Automation of mathematical induction as part of the history of logic
Se ha publicado un artículo sobre la historia del razonamiento automático titulado Automation of mathematical induction as part of the history of logic.
Sus autores son
- J Strother Moore (de la University of Texas at Austin) y
- Claus-Peter Wirth (del King’s College London).
Su resumen es
We review the history of the automation of mathematical induction.
This article is further organized as follows.
§§ 4 and 5 offer a self-contained reference for the readers who are not familiar with the field of mathematical induction and its automation. In § 4 we introduce the essentials of mathematical induction. In § 5 we have to become more formal regarding recursive function definitions, their consistency, termination, and induction templates and schemes.

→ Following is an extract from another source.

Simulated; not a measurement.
{"series": "O replaced by 2 F, on bare amorphous HfO₂", "what_changes": "the coverage", "about": "These values are gathered from the members' own records, and the series may have further members that aren't given here. A pair of members is compared in the methods that have both. The methods disagree on it if two put it in opposite orders, each by more than any stated margin, and it's otherwise too close to tell if one is within that margin. Signs are counted likewise. A percentage is null where the mean size is within the margin. Agreement between methods doesn't show that they're right.", "quantities": [{"quantity": "the mean energy of O(surface) + 2 HF(g) → 2 F(surface) + H₂O(g), in eV", "methods_and_checks": ["r²SCAN+rVV10, on the lowest structures that a search on learned potentials and DFT's relaxations found. A mean or a change counts from the starting surface. RPBE, rev-vdW-DF2 and HSE06 are single points on the r²SCAN+rVV10 structures and lattice, and of those only rev-vdW-DF2 has dispersion. The cell keeps the untreated lattice, so a modified layer can be strained. Energies have no zero-point, thermal or spin–orbit terms, and none is a barrier. These values haven't been checked against measurements."], "members": [{"member": "0.8 per nm²", "note": "The added atoms lie on the surface, and break none of its back bonds.", "r²SCAN+rVV10": -3.09, "RPBE": -2.4, "rev-vdW-DF2": -2.78, "HSE06": -2.85}, {"member": "2.5 per nm²", "note": "Back bonds broken in the cell, besides those of the atoms that were exchanged: 3. Added atoms that lie beneath a neighbour: 0. Atoms that lie over 1.2 Å from the starting places that they best match: 1 Hf (up to 1.6 Å). New bonds among the surface's own atoms: 2 Hf–O.", "r²SCAN+rVV10": -2.48, "RPBE": -1.97, "rev-vdW-DF2": -2.23, "HSE06": -2.26}, {"member": "5.0 per nm²", "note": "Back bonds broken in the cell, besides those of the atoms that were exchanged: 1. Added atoms that lie beneath a neighbour: 1. Atoms that lie over 1.2 Å from the starting places that they best match: 1 Hf (up to 3.5 Å). New bonds among the surface's own atoms: 1 Hf–O.", "r²SCAN+rVV10": -2.17, "RPBE": -1.64, "rev-vdW-DF2": -1.92, "HSE06": -1.92}, {"member": "7.5 per nm²", "note": "Back bonds broken in the cell, besides those of the atoms that were exchanged: 1. Added atoms that lie beneath a neighbour: 5. Atoms that lie over 1.2 Å from the starting places that they best match: 1 Hf (up to 1.5 Å). Its own record lists a doubt.", "r²SCAN+rVV10": -1.96, "RPBE": -1.42, "rev-vdW-DF2": -1.7, "HSE06": -1.69}, {"member": "10.0 per nm²", "note": "Back bonds broken in the cell, besides those of the atoms that were exchanged: 1. Added atoms that lie beneath a neighbour: 5. Atoms that lie over 1.2 Å from the starting places that they best match: 2 Hf (up to 1.7 Å). Its own record lists a doubt.", "r²SCAN+rVV10": -1.81, "RPBE": -1.28, "rev-vdW-DF2": -1.55, "HSE06": -1.55}], "agreement": {"margin": 0.03, "all methods": {"on_each_member's_sign": {"agree": 5, "disagree": 0}, "on_each_pair's_order": {"agree": 10, "disagree": 0}}, "RPBE against r²SCAN+rVV10": {"on_each_member's_sign": {"agree": 5, "disagree": 0}, "on_each_pair's_order": {"agree": 10, "disagree": 0}, "mean_difference": 0.56, "mean_absolute_difference_as_percent_of_the_mean_size": 24.3, "mean_absolute_difference_in_changes_between_members_as_percent_of_their_mean_size": 12.0}, "rev-vdW-DF2 against r²SCAN+rVV10": {"on_each_member's_sign": {"agree": 5, "disagree": 0}, "on_each_pair's_order": {"agree": 10, "disagree": 0}, "mean_difference": 0.266, "mean_absolute_difference_as_percent_of_the_mean_size": 11.6, "mean_absolute_difference_in_changes_between_members_as_percent_of_their_mean_size": 4.2}, "HSE06 against r²SCAN+rVV10": {"on_each_member's_sign": {"agree": 5, "disagree": 0}, "on_each_pair's_order": {"agree": 10, "disagree": 0}, "mean_difference": 0.248, "mean_absolute_difference_as_percent_of_the_mean_size": 10.8, "mean_absolute_difference_in_changes_between_members_as_percent_of_their_mean_size": 3.9}}}, {"quantity": "the rise of the vacuum level over the slab's inside, in eV", "methods_and_checks": [{"for": ["0.8 per nm²"], "about": "r²SCAN+rVV10, on the lowest structures that a search on learned potentials and DFT's relaxations found. A mean or a change counts from the starting surface. RPBE, rev-vdW-DF2 and HSE06 are single points on the r²SCAN+rVV10 structures and lattice, and of those only rev-vdW-DF2 has dispersion. The cell keeps the untreated lattice, so a modified layer can be strained. Energies have no zero-point, thermal or spin–orbit terms, and none is a barrier. These values haven't been checked against measurements."}, {"for": ["2.5 per nm²", "5.0 per nm²", "7.5 per nm²", "10.0 per nm²"], "about": "r²SCAN+rVV10, on the lowest structures that a search on learned potentials and DFT's relaxations found. A mean or a change counts from the starting surface. RPBE, rev-vdW-DF2 and HSE06 are single points on the r²SCAN+rVV10 structures and lattice, and of those only rev-vdW-DF2 has dispersion. The cell keeps the untreated lattice, so a modified layer can be strained. Energies have no zero-point, thermal or spin–orbit terms, and none is a barrier. These values haven't been checked against measurements. A rebuilt layer's shift of levels depends on the structure that its search ended in, which all the methods share. In 42 such layers a second search moved it by a mean 23% (0.23 eV) in r²SCAN+rVV10, and by up to 2 eV, with a change of sign. It moved only one of 30 plain overlayers' shifts."}], "members": [{"member": "0.8 per nm²", "r²SCAN+rVV10": 0.3, "RPBE": 0.29, "rev-vdW-DF2": 0.28, "HSE06": 0.32}, {"member": "2.5 per nm²", "r²SCAN+rVV10": 0.16, "RPBE": 0.17, "rev-vdW-DF2": 0.16, "HSE06": 0.15}, {"member": "5.0 per nm²", "r²SCAN+rVV10": 0.78, "RPBE": 0.77, "rev-vdW-DF2": 0.74, "HSE06": 0.84}, {"member": "7.5 per nm²", "note": "Its own record lists a doubt.", "r²SCAN+rVV10": 1.62, "RPBE": 1.57, "rev-vdW-DF2": 1.52, "HSE06": 1.74}, {"member": "10.0 per nm²", "note": "Its own record lists a doubt.", "r²SCAN+rVV10": 1.83, "RPBE": 1.77, "rev-vdW-DF2": 1.71, "HSE06": 1.99}], "agreement": {"margin": 0.03, "all methods": {"on_each_member's_sign": {"agree": 5, "disagree": 0}, "on_each_pair's_order": {"agree": 10, "disagree": 0}}, "RPBE against r²SCAN+rVV10": {"on_each_member's_sign": {"agree": 5, "disagree": 0}, "on_each_pair's_order": {"agree": 10, "disagree": 0}, "mean_difference": -0.024, "mean_absolute_difference_as_percent_of_the_mean_size": 3.0, "mean_absolute_difference_in_changes_between_members_as_percent_of_their_mean_size": 3.9}, "rev-vdW-DF2 against r²SCAN+rVV10": {"on_each_member's_sign": {"agree": 5, "disagree": 0}, "on_each_pair's_order": {"agree": 10, "disagree": 0}, "mean_difference": -0.056, "mean_absolute_difference_as_percent_of_the_mean_size": 6.0, "mean_absolute_difference_in_changes_between_members_as_percent_of_their_mean_size": 6.9}, "HSE06 against r²SCAN+rVV10": {"on_each_member's_sign": {"agree": 5, "disagree": 0}, "on_each_pair's_order": {"agree": 10, "disagree": 0}, "mean_difference": 0.07, "mean_absolute_difference_as_percent_of_the_mean_size": 7.9, "mean_absolute_difference_in_changes_between_members_as_percent_of_their_mean_size": 9.4}}}, {"quantity": "the energy to take off HfF₄(g), in eV", "methods_and_checks": ["r²SCAN+rVV10. Each value is one local removal from the lowest structure that a search found, with ligands from within 5 Å. What stays behind was only relaxed, so a value is an upper bound, and can jump by several eV between members with the atom that was within reach and how well its hole heals. All the methods share those structures, so their agreement doesn't make such a jump a trend in etching. None has been checked against a measurement. RPBE, rev-vdW-DF2 and HSE06 are single points on the r²SCAN+rVV10 structures and lattice, and of those only rev-vdW-DF2 has dispersion. The cell keeps the untreated lattice, so a modified layer can be strained. Energies have no zero-point, thermal or spin–orbit terms, and none is a barrier."], "members": [{"member": "2.5 per nm²", "note": "Bonds cut: 3 Hf–O and 5 Hf–F. It had 4 of its 4 ligands already.", "r²SCAN+rVV10": 6.19, "RPBE": 3.93, "rev-vdW-DF2": 5.35, "HSE06": 5.3}, {"member": "5.0 per nm²", "note": "Bonds cut: 5 Hf–F. It had 4 of its 4 ligands already.", "r²SCAN+rVV10": 3.65, "RPBE": 1.1, "rev-vdW-DF2": 2.84, "HSE06": 2.46}, {"member": "7.5 per nm²", "note": "Bonds cut: 7 Hf–F. It had 4 of its 4 ligands already. Its own record lists a doubt.", "r²SCAN+rVV10": 3.69, "RPBE": 0.57, "rev-vdW-DF2": 2.68, "HSE06": 2.28}, {"member": "10.0 per nm²", "note": "Bonds cut: 6 Hf–F. It had 4 of its 4 ligands already. Its own record lists a doubt.", "r²SCAN+rVV10": 2.7, "RPBE": -0.15, "rev-vdW-DF2": 1.79, "HSE06": 1.37}], "agreement": {"margin": 0.03, "all methods": {"on_each_member's_sign": {"agree": 3, "disagree": 1}, "on_each_pair's_order": {"agree": 5, "disagree": 1}}, "RPBE against r²SCAN+rVV10": {"on_each_member's_sign": {"agree": 3, "disagree": 1}, "on_each_pair's_order": {"agree": 5, "disagree": 1}, "mean_difference": -2.7, "mean_absolute_difference_as_percent_of_the_mean_size": 66.4, "mean_absolute_difference_in_changes_between_members_as_percent_of_their_mean_size": 27.4}, "rev-vdW-DF2 against r²SCAN+rVV10": {"on_each_member's_sign": {"agree": 4, "disagree": 0}, "on_each_pair's_order": {"agree": 5, "disagree": 1}, "mean_difference": -0.893, "mean_absolute_difference_as_percent_of_the_mean_size": 22.0, "mean_absolute_difference_in_changes_between_members_as_percent_of_their_mean_size": 6.4}, "HSE06 against r²SCAN+rVV10": {"on_each_member's_sign": {"agree": 4, "disagree": 0}, "on_each_pair's_order": {"agree": 5, "disagree": 1}, "mean_difference": -1.21, "mean_absolute_difference_as_percent_of_the_mean_size": 29.7, "mean_absolute_difference_in_changes_between_members_as_percent_of_their_mean_size": 16.2}}}]}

The main part is § 6, where we present the historically most important systems in automated induction, and discuss the details of software systems for explicit induction, with a focus on the 1970s. After describing the application context in § 6.1, we describe the following Boyer–Moore theorem provers: the Pure LISP Theorem Prover (§ 6.2) Thm (§ 6.3) Nqthm (§ 6.4), and ACL2 (§ 6.5). The most noteworthy remaining explicit- induction systems are sketched in § 6.6.
Alternative approaches to the automation of induction that do not follow the paradigm of explicit induction are discussed in § 7.
After summarizing the lessons learned in § 8, we conclude with § 9.